Moussa uses his trademark diplomacy to evade questions that could have elicited criticism of the council, while he also attempted to lay the groundwork for a positive relationship with the Muslim Brotherhood, which holds the lion’s share of seats in parliament.
“We are not here to make big headlines, we are here for Egypt,” Moussa snapped at a reporter who asked about his opinion on a “safe exit” for SCAF, a suggestion by some political forces to give SCAF immunity against prosecution for its acts since it assumed power in February 2011.
“It is not in the best interest of the country or the next president to address this issue now,” he added.
Even after the election of a parliament, SCAF is still the strongest decision maker in the country. Many believe the general will attempt to maintain some amount of executive power after the election of a civilian president.
Moussa insisted that after the presidential elections “the president will be the boss,” but refused to discuss the details of the division of power between the president and the military council, saying that they would be worked out later.
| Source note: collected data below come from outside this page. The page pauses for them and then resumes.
Computed values

Be$_{2}$SnSiP$_{4}$ (space group I$\bar{4}$)
functional: PBEsol
electron band mass: 0.32 m_0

DFT results

Compound; Symmetry; Case; Method; Remark; Result; experimental value
calcite-type manganese carbonate; -; -; r2SCAN; -; atomic volume 10.2 Å^3/atom; volume = 10.32 Å³/atom (diffraction)
ZnGeP2; I-42d; on the lattice of CdGeP2; r²SCAN+rVV10; -; computed VBM–CBM gap 0.97 eV; unstrained ZnGeP2 (I-42d): band gap = 2.2 eV
B2 TiRu; Pm-3m; -1.6% biaxial strain in the (001) plane; r2SCAN; -; computed VBM–CBM gap 0.00 eV; unstrained TiRu (B2, Pm-3m): band gap = 0 eV (a metal, no gap)
ScPb₂BiO₆; Fm-3m; -; HSE06; -; computed VBM–CBM gap 3.24 eV; -
Zr₅Mn₅Si₆; P31m; -; MACE-MPA-0 (machine-learned potential); -; stiffness matrix element C44 59.67 GPa; -
K₂Hg₃Ge₂S₈; C2; -3% uniaxial strain along [100]; PBEsol; -; "a-axis lattice constant 9.328 Å; lattice constant b 8.555 Å; c lattice constant 9.704 Å; crystallographic density D_x 4.654 g/cc; mean NN distance 2.381 Å; shortest S nearest-neighbour distance 2.188 Å"; "K2Hg3Ge2S8 (C2): a = 9.595, b = 8.361, c = 9.664 Å (single crystal, 293 K, single-crystal X-ray diffraction, on the paper's own axes); unstrained K2Hg3Ge2S8 (α, orthorhombic, Aea2): density = 4.674 g/cm³ (from X-ray cell)"
Mn3Pd; Pmm2; -; PBE; -; "electronic density of states near the Fermi level (within about 0.2 eV) 1.249 states/eV per atom; average v_F 2.288 10⁵ m/s"; -
ordered Ge₁.₅Si₁.₅N₄; P-6; -; PET-OMat-S (machine-learned potential); -; atomic volume 11.6 Å^3/atom; -
CdHgZn2Te4; I-4; +1.5% uniaxial strain along [110]; PBEsol; -; "a-axis lattice constant 6.344 Å; c lattice constant 12.37 Å; crystallographic density D_x 6.365 g/cc; mean NN distance 2.678 Å; shortest Zn nearest-neighbour distance 2.633 Å; longest Zn–neighbour distance in the first coordination sphere 2.641 Å"; -
ordered Ge₀.₅Si₄.₅C; P3m1; +1.5% biaxial strain in the (0001) plane; PBE; -; "a-axis lattice constant 3.703 Å; c lattice constant 18.22 Å; crystallographic density D_x 2.681 g/cc; mean NN distance 2.176 Å; shortest Ge nearest-neighbour distance 2.346 Å; longest Ge–neighbour distance in the first coordination sphere 2.413 Å"; -
ZrSnS₄; -; two-dimensional crystal; LDA; -; VBM depth below vacuum 6.72 eV; -
ordered TaW₀.₅Mo₀.₅S₄; Cm; +2.4% biaxial strain in the (001) plane; rev-vdW-DF2; -; electronic density of states near the Fermi level (within about 0.4 eV) 0.393 states/eV per atom; -
ordered CdS₀.₅Se₀.₅; P3m1; -; PBE; -; atomic volume 28.3 Å^3/atom; -
MnRuCo₂Pt₂Ni₂; P4/mmm; -; PBE; -; magnetization M 1.12 μ_B/atom; -
Pt₂AuAg; Pmm2; -; PBEsol; -; "electronic density of states near the Fermi level (within about 0.2 eV) 0.468 states/eV per atom; average v_F 6.934 10⁵ m/s"; -
TaWSe4; P-6m2; -; LDA; doubtful: it includes the strain energy of another functional's geometry; formation energy -0.70 eV/atom; -
gallium(II) sulfide; P6₃/mmc; -; vdW-DF-cx; -; "electronic density of states near the Fermi level (within about 0.2 eV) 0.286 states/eV per atom; average v_F 8.298 10⁵ m/s; Hill shear modulus 43.26 GPa; Hill Young's modulus E_H 107.8 GPa; ΔE relative to R-3m 201.7 meV atom⁻¹"; -
TaNbO5; Pmc21; -4.5% uniaxial strain along [100], other dimensions held; PBEsol; -; "mean NN distance 1.912 Å; shortest O nearest-neighbour distance 1.882 Å; longest O–neighbour distance in the first coordination sphere 2.090 Å"; -
Co2PtNi; C2/m; -; MACE-MPA-0 (machine-learned potential); -; formation energy -0.03 eV/atom; -
Ca₂SrSnF₈; P4mm; -; PBE+D3(BJ); -; formation energy -3.32 eV/atom; -
Mg4ZnO5; I4/mmm; -; PBE; -; atomic volume 9.7 Å^3/atom; -
ordered YGa₀.₅In₀.₅N₂; I-4m2; -; PBE; -; atomic volume 13.3 Å^3/atom; -
ordered In₀.₅Al₀.₅P₀.₅As₀.₅; R3m; -1% biaxial strain in the (0001) plane; SevenNet-l3i5 (machine-learned potential); -; atomic volume 24.4 Å^3/atom; -
Sb₂Sr₂CdFe₂O₈; I4/mmm; -; optB88-vdW; -; largest single-site spin moment (m_max) 2.349 μ_B; -
Ti₂PdZn; P4/mmm; -3% biaxial strain in the (001) plane, other dimensions held; vdW-DF; -; "electronic density of states near the Fermi level (within about 0.2 eV) 1.083 states/eV per atom; average v_F 2.631 10⁵ m/s; E_strain 23.44 meV atom⁻¹; average in-plane normal stress (+ tensile, − compressive) -8.541 GPa"; -
w-aluminum nitride; -; -; r2SCAN; -; computed VBM–CBM gap 4.94 eV; band gap = 6.2 eV (wurtzite, 298 K)
Ni3Cu3Sn2; Pmm2; -1% biaxial strain in the (001) plane; PBE; -; longest Cu–neighbour distance in the first coordination sphere 2.945 Å; -
RuS2; Pa-3; on the lattice of RuSe2; r2SCAN; -; lowest zone-center optical phonon frequency (negative if imaginary) 116.7 cm⁻¹; -
ordered Sc₀.₆Ga₀.₄N; I4/mmm; -; PET-OMAD-S (machine-learned potential); -; atomic volume 10.6 Å^3/atom; -
calcite calcium carbonate; R-3c; -; PBE; -; average electron effective mass 1.81 m_e; -
Cr₃Ga; Pm-3n; -; MACE-MPA-0 (machine-learned potential); -; formation energy -0.04 eV/atom; formation enthalpy = -47.2 kJ/mol (powder, 298 K, direct synthesis calorimetry)
In₂BSb₃; P-3m1; -; PET-OMat-S (machine-learned potential); without LO-TO splitting; top zone-centre optical mode 310 cm⁻¹; -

Moussa does reserve a place for the military leaders as members of the National Security Council that he suggests in his platform. The council would include the president, the defense minister, and the intelligence chief among others, though his platform is vague on what the council will actually do.
In its year and a half in power, the SCAF has come under attack for its role in and responsibility of many incidents of violence in which civilians were killed.
Every time Moussa was asked a question relating to SCAF’s violations, he shifted the focus to the challenges Egypt will be facing in the next phase and said that these are the issues worth discussing.
After evading questions about the performance of SCAF repeatedly, Moussa finally answered saying that there have been mistakes but refused to elaborate.
“I don’t see the wisdom in discussing this now,” he said.
Moussa said that he would wait until the investigations reveal the truth about these incidents and leave the judgment of SCAF to history and to the next government.
Moussa was also vague regarding the inclusion of Islamists in his government if he wins the presidency.
With the Muslim Brotherhood and Salafi parties occupying the biggest block in the parliament, Moussa asserted that he would follow a policy of non-confrontation and seek a cooperative relationship with Islamists.
“We have a certain majority of the Freedom and Justice Party in the parliament, and if elected, we will have a president from a different background, we have to cooperate,” says Moussa, referring to the Muslim Brotherhood’s political arm.
While he said he would cooperate with the parliament to run a functional and smooth government, he seeks the upper hand in this cooperation. Moussa insists that a Presidential system that gives more power to the President, is more suitable for Egypt.
“The president is the president,” he says, adding that his role would be to lead all the other institutions in the country.
Moussa announced that he would appoint three vice presidents. He says he has thought of candidates but refused to disclose their identities. He would not confirm if any of these vice presidents will come from an Islamist background.
“My administration will be open to all Egyptians; I will feel free to ask the cooperation of whoever I feel is efficient and needed without hesitation. I will not close my door at all,” he said.
Moussa said that he wouldn’t accept to be vice President if he loses the elections.
“I have never been good at being second or third,” he declared.